Using Design of Experiments to Improve MEMS Pressure Sensor Recycle Rate of Shipping Material –a Case Study of B MEMS Foundry

• Main Authors: Weng, Wen-Che, 翁文哲
• Other Authors: Tong, Lee-Ing
• Format: Others
• Language: zh-TW
• Published: 2019
• Online Access: http://ndltd.ncl.edu.tw/handle/e2nv36

碩士 === 國立交通大學 === 管理學院工業工程與管理學程 === 107 === In recent years, governments around the world start placing a high value on automobile safety and legislating to make active and passive safety equipment the standard equipment,including TPES (Tire-pressure Monitoring System), ESP (Electronic Stability Program) and TCS (Traction Control System), when customers purchase vehicles.The active and passive vehicle safety equipment uses a great amount of MEMS pressure sensors.

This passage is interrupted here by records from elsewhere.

Calculated properties

Q: What does r2SCAN give for tetragonal MoTa4C4 (space group I4/m)?
A: The formation energy from the elements is -0.62 eV atom⁻¹.

Task: estimate the r2SCAN+rVV10 result for orthorhombic Cu8GeS6.
Answer: formation energy from the elements -0.25 eV atom⁻¹
Experiment gives it a formation enthalpy of -429 kJ/mol (298 K, EMF).

Task: estimate the r2SCAN result for triclinic FeCd16Si15N32 (space group P1).
Answer: formation energy from the elements -0.66 eV atom⁻¹

Task: estimate the r2SCAN result for hexagonal ZnZr2N (space group P63/mmc).
Answer: formation energy from the elements -1.06 eV atom⁻¹

Q: What does r2SCAN+rVV10 give for monoclinic GeVTe6 (space group C2/m)?
A: The formation energy from the elements is -0.19 eV atom⁻¹.

Task: estimate the r2SCAN+rVV10 result for tetragonal EuOI (space group P4/nmm).
Answer: formation energy from the elements -2.54 eV atom⁻¹

Task: estimate the r2SCAN+rVV10 result for hexagonal Ga2NiHf6 (space group P-62m).
Answer: formation energy from the elements -0.43 eV atom⁻¹

Task: estimate the r2SCAN+rVV10 result for tetragonal Bi3Ba5O (space group I4/mcm).
Answer: formation energy from the elements -1.59 eV atom⁻¹

Q: What does r2SCAN give for orthorhombic Ni4Fe (space group Cmmm)?
A: The formation energy from the elements is -0.10 eV atom⁻¹.

Q: What does r2SCAN give for monoclinic IrTa11Si24 (space group C2)?
A: The formation energy from the elements is -0.42 eV atom⁻¹.

Q: What does r2SCAN+rVV10 give for trigonal Zn4SrTe5 (space group P3m1)?
A: The formation energy from the elements is -0.67 eV atom⁻¹.

Task: estimate the r2SCAN+rVV10 result for Cs2Sn2ICl5 (space group Amm2).
Answer: formation energy from the elements -1.58 eV atom⁻¹

Task: estimate the HSE06+D3 result for rhombohedral CrSe7F48 (space group R-3).
Answer: formation energy from the elements -1.71 eV atom⁻¹

Task: estimate the r2SCAN+rVV10 result for hexagonal Zn3Cu2Ba (space group P6/mmm).
Answer: formation energy from the elements -0.10 eV atom⁻¹

Q: What does r2SCAN give for Ca3Pt2Cu (space group Pnma)?
A: The formation energy from the elements is -0.74 eV atom⁻¹.

Task: estimate the r2SCAN result for MgCu8 (space group I4/mmm).
Answer: formation energy from the elements -0.01 eV atom⁻¹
Simulation summary

Zn at the Σ3 (111)[1-10] STGB in bcc Mo, 1.45 solute atoms per nm² by RPBE (remark: the same calculation in r2SCAN missed its lab check) => impurity segregation energy at its preferred segregation site, relative to its preferred site in bulk molybdenum (negative if bound) -0.46 eV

DFT results

DFT (r2SCAN) run on LuScTa2O8 [Cm] finished: average distance d_avg from Lu to the 6 nearest atoms = 2.204 Å, average distance d_avg from Sc to the 6 nearest atoms = 2.145 Å
DFT-PBE run on ordered LuGa0.5Al0.5O3 [R3] (remark: doubtful) finished: average distance d_avg from Lu to the 6 nearest atoms = 2.266 Å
| compound | space group | functional | result |
|---|---|---|---|
| Sc4Rh2In5 | P2/m | r²SCAN | electrons per atom (filled shells, In 5p) 2.2; band centre from the Fermi level (filled shells, In 5p) -2.69 eV |
| Mg2AgAu | P4/mmm | r²SCAN | states at Fermi level with spin-orbit coupling 0.28 per eV per atom |
| VSb3(PO4)4 | Pm | r2SCAN+U | electron mass (at 2° from a) 11 m_e; electron mass (along b) 26 m_e; electron mass (at 2° from the normal to the ab plane) 38 m_e |
| HoCoIn5 | P4/mmm | r²SCAN | states at the Fermi level 0.31 per eV per atom |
Computed values

Q: What does PBEsol on HSE06 geometries give for a boron-site vacancy (V_B) in zinc blende BN (charge -1, spin 1, about Cs symmetry, nucleus: B with 4 N at 1.51 to 1.58 Å, 1.51 Å from the atom with the most spin, mean of 2 alike) (remark: not a gapped ground state in this method)?
A: The ¹¹B Fermi contact term A_iso is -5.70 MHz, the axial part b of the boron-11 hyperfine tensor (where A∥ = a + 2b) is 1.09 MHz, the e²qQ/h for ¹¹B is -0.55 MHz and the atomic spin population (Voronoi partitioning) is 0.000 electrons.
First-principles data

Task: estimate the ωB97X-D3(BJ) result for gaseous IrCp(CO) (name: carbonyl(cyclopentadienyl)iridium) (remark: a ground state's spin is unsure).
Answer: zero-point energy 2.525 eV

Q: What does ωB97X-D3(BJ) give for gaseous InMe(dmp)⁻ (singlet, anion of: (3-dimethylaminopropyl)(methyl)indium)?
A: The zero-point energy is 5.453 eV.

Q: What does ωB97X-D3(BJ) give for gaseous RhOF2⁺ (singlet, cation of: difluorooxorhodium) (remark: a ground state's spin is unsure)?
A: The zero-point energy is 0.199 eV.

Q: What does ωB97X-D3(BJ) give for gaseous GaH3(OMe2) (name: (dimethyl ether)trihydridogallium)?
A: The zero-point energy is 2.805 eV.

Q: What does ωB97X-D3(BJ) give for gaseous AuMe2(PMe3) (name: dimethyl(trimethylphosphine)gold)?
A: The zero-point energy is 5.068 eV.

Q: What does ωB97X-D3(BJ) give for gaseous AlCl2(dmp)⁻ (doublet, anion of: dichloro(3-dimethylaminopropyl)aluminium) (remark: the ion is at best metastable)?
A: The zero-point energy is 4.646 eV.

Q: What does ωB97X-D3(BJ) give for gaseous Si(tBu)F2⁻ (singlet, anion of: (tert-butyl)difluorosilicon)?
A: The zero-point energy is 3.422 eV.

Q: What does ωB97X-D3(BJ) give for gaseous MoPhF5 (name: pentafluoro(phenyl)molybdenum)?
A: The zero-point energy is 2.833 eV.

Compound & Symmetry & System & Method & Remark & Electron affinity [eV] \\
\hline
Pb5S2SeTe2 & Imm2 & (010) surface plane, film thickness 12.4 Å & HSEsol & - & 3.29 \\
Sn2Te5 & C2/m & (100) surface plane, film thickness 11.7 Å & DFT (PBEsol) & - & 3.99 \\
Al2As3Ga & Cmc21 & (110) surface plane, film thickness 12.0 Å & DFT (PBEsol) & - & 3.93 \\
IrSbS & Pca21 & (010) surface, 6.0 Å film & HSE06 hybrid DFT & - & 4.35 \\
BrRhTe & - & O at the Br position in a sheet, substituted fraction x = 1/12 & r²SCAN+D3(BJ) & - & 4.89 \\
NaLi2Sb & Fm-3m & (110) surface, 16.7 Å film & HISS+SOC & - & 2.56 \\
GeLi2RaSe4 & I-42m & (100) surface plane, film thickness 7.0 Å & HSE06 hybrid DFT & - & 3.29 \\
potassium monophosphide & P212121 & (100) surface plane, film thickness 12.0 Å & HISS & - & 2.50 \\
Hf2SSe3 & - & sheet & HSE06 hybrid DFT & - & 4.81 \\
AgBO4Zn2 & I-42m & (100) surface plane, film thickness 4.7 Å & HSE03 & - & 4.74 \\
orthorhombic silver aluminate & - & (100) surface plane, film thickness 13.4 Å & HISS+SOC & - & 3.91 \\
Pb3SSe2 & P21/m & (010) surface plane, film thickness 8.5 Å & r2SCAN meta-GGA & - & 3.27 \\
MgRb2Se4Zn2 & C2/m & (010) surface plane, film thickness 8.0 Å & HISS & - & 2.67 \\
AsCsPb & R3m & (010) surface plane, film thickness 19.6 Å & r²SCAN+rVV10 & - & 2.40 \\
AgS2Y & P-421m & (001) surface plane, film thickness 16.3 Å & optB86b-vdW & - & 3.78 \\
Sr2Pb & Pnma & (001) surface, 20.2 Å film & HSE06 hybrid DFT & - & 2.51 \\
indium(III) sulfide & P21/m & (100) surface plane, film thickness 12.4 Å & WC & - & 5.73 \\
Sr2LuBiO6 & P21/c & (010) surface, 11.9 Å film & optB88-vdW & - & 4.51 \\
CaF2-type uranium dinitride & - & (111) surface plane, film thickness 15.1 Å & rSCAN & - & 4.74 \\
Ba2SrSeO6 & Fm-3m & (110) surface, 8.8 Å film & r²SCAN+SOC & - & 2.70 \\
B4CO4 & I-4 & (110) surface plane, film thickness 4.0 Å & r²SCAN+D4 & - & 3.60 \\
HgK2Te2 & C2/m & (010) surface plane, film thickness 7.0 Å & HSE06 hybrid DFT & - & 2.63 \\
K3H2F & Immm & (100) surface, 9.7 Å film & DFT (PBEsol) & - & 0.75 \\
lanthanum tantalate & I41/a & (101) surface plane, film thickness 9.7 Å & DFT (PBEsol) & - & 1.16 \\
silicon monotelluride & C2 & ultrathin sheet, 1 ML & vdW-DF-cx & - & 3.71 \\
Ag2HgI2S & Cmc21 & (100) surface plane, film thickness 20.3 Å & r2SCAN meta-GGA & - & 4.29 \\
MgPbSSe & P-6m2 & (11-20) surface, 10.0 Å film & HISS & - & 3.85 \\
AgCuF6 & R-3 & (11-20) surface plane, film thickness 5.2 Å & r2SCAN meta-GGA & - & 8.72 \\
calcium thiosilicate & Fddd & (001) surface plane, film thickness 11.2 Å & N12 & - & 3.07 \\
titanium dichloride & - & Zr at the Ti position in a sheet, substituted fraction x = 1/12 & HSE06 hybrid DFT & - & 3.01 \\
ZrSnS4 & - & neutral Zr vacancy in a sheet, 36-atom cell & DFT-LDA & doubtful & 5.37 \\
Ag2BaSe2SiTe2 & C2 & (100) surface plane, film thickness 3.7 Å & HSE06 hybrid DFT & - & 3.28 \\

Computed values

[RPBE//rev-vdW-DF2] CO2* → CO* + O* on Ru(0001) precovered with 9.8 O/nm², supercell area of 1.02 nm²: activation barrier from the adsorbed reactant = 1.42 eV, reverse activation barrier from the separately adsorbed products = 1.27 eV, energy of the transition state relative to the gas-phase reactant = 1.49 eV
[HSE06 (relaxed in HSE06)] oxygen vacancy (V_O) in amorphous indium gallium zinc oxide with In:Ga:Zn = 1:1:2, averaged across samples, EF at the CBM, relative to half the O2 energy (remark: a learned potential made the glass; not checked against measurements): lowest formation energy plus long-range migration barrier (charge +2) = 3.79 eV
[r²SCAN] Sc vacancy on Al-terminated L12 Al3Sc(210), bulk-truncated surface, most stable termination (remark: not checked against measurements; its lowest form is Al vacancy plus Sc vacancy plus Al adatom; a lower form of the defect may exist; this ideal face wouldn't be stable in equilibrium): effective formation energy (against the bulk, stoichiometric crystal at 300 °C) = 0.62 eV
[r²SCAN] hcp Ru(0001) / 7 atomic planes of hcp Ti(0001) / hcp Ru(0001) junction, bottom layer first, near-coincidence cell with 16, 13 and 16 surface unit cells, strain no more than 1.5%, twist angles between neighbouring crystals' close-packed directions θ1 = 14°, θ2 = 14° (remark: this method missed its lab check; an idealized interface): work of adhesion (between the Ti and the upper Ru) = 5.03 J/m²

crystal	symmetry	case	theory	remark	highest zone-center phonon [cm-1]
Cu2CdSiSTe2Se	Cm, No. 8	-	r2SCAN	without LO-TO splitting	435
spinel nickel germanate	-	+2% biaxial (001) strain at constant perpendicular cell length	PBEsol	without LO-TO splitting	630
V4W	I4/m, No. 87	-	PET-OMat-S (machine-learned potential)	without LO-TO splitting	246
Ni5PdCu2	I4/mmm	-	PET-OMat-S (machine-learned potential)	without LO-TO splitting	299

Due to the fact that the wafer thickness of one certain type and one certain brand of MEMS pressure sensor is extremely thin and its structure is fragile, it is necessary to cover each wafer with an extra 400um wafer in the package in order to protect the finished product and prevent the wafer from the damage and the yield loss during the delivery. For this reason, the 400um wafer costs the most as the package material for the wafer of MEMS pressure sensors. If these 400um wafers undertaken by the cleaning process can remove particles effectively, then they can be recycled and be reused in the next package in the hope of reducing package cost. To increase the recovery rate of cleaned 400um wafer in the B MEMS Foundry, the study is going to discover possible cause making particles adhere to the 400um wafer during the cleaning process, adopt the 2k-1Fractional Factorial Design to create a plan of experiments,and obtain significant influence factors via ANOVA. Subsequently, the Central Composite Design will be conducted in order to plan continuous factorial experiments and discover the optimum factors. Eventually, it shows that the particles adhering to the 400um wafer are effectively reduced during the experiments in combinations of optimum factors. If these combinations can be introduced in the mass production, the recovery rate of 400um wafers can be increased effectively. The result of this study is going to not only improve the particle adherence problems of MEMS pressure sensor's packaging material- 400um wafer in order to achieve the purchasing cost reduction in enormous packages, but also provide MEMS foundries and companies with strategies for quality improvement as well as cost reduction.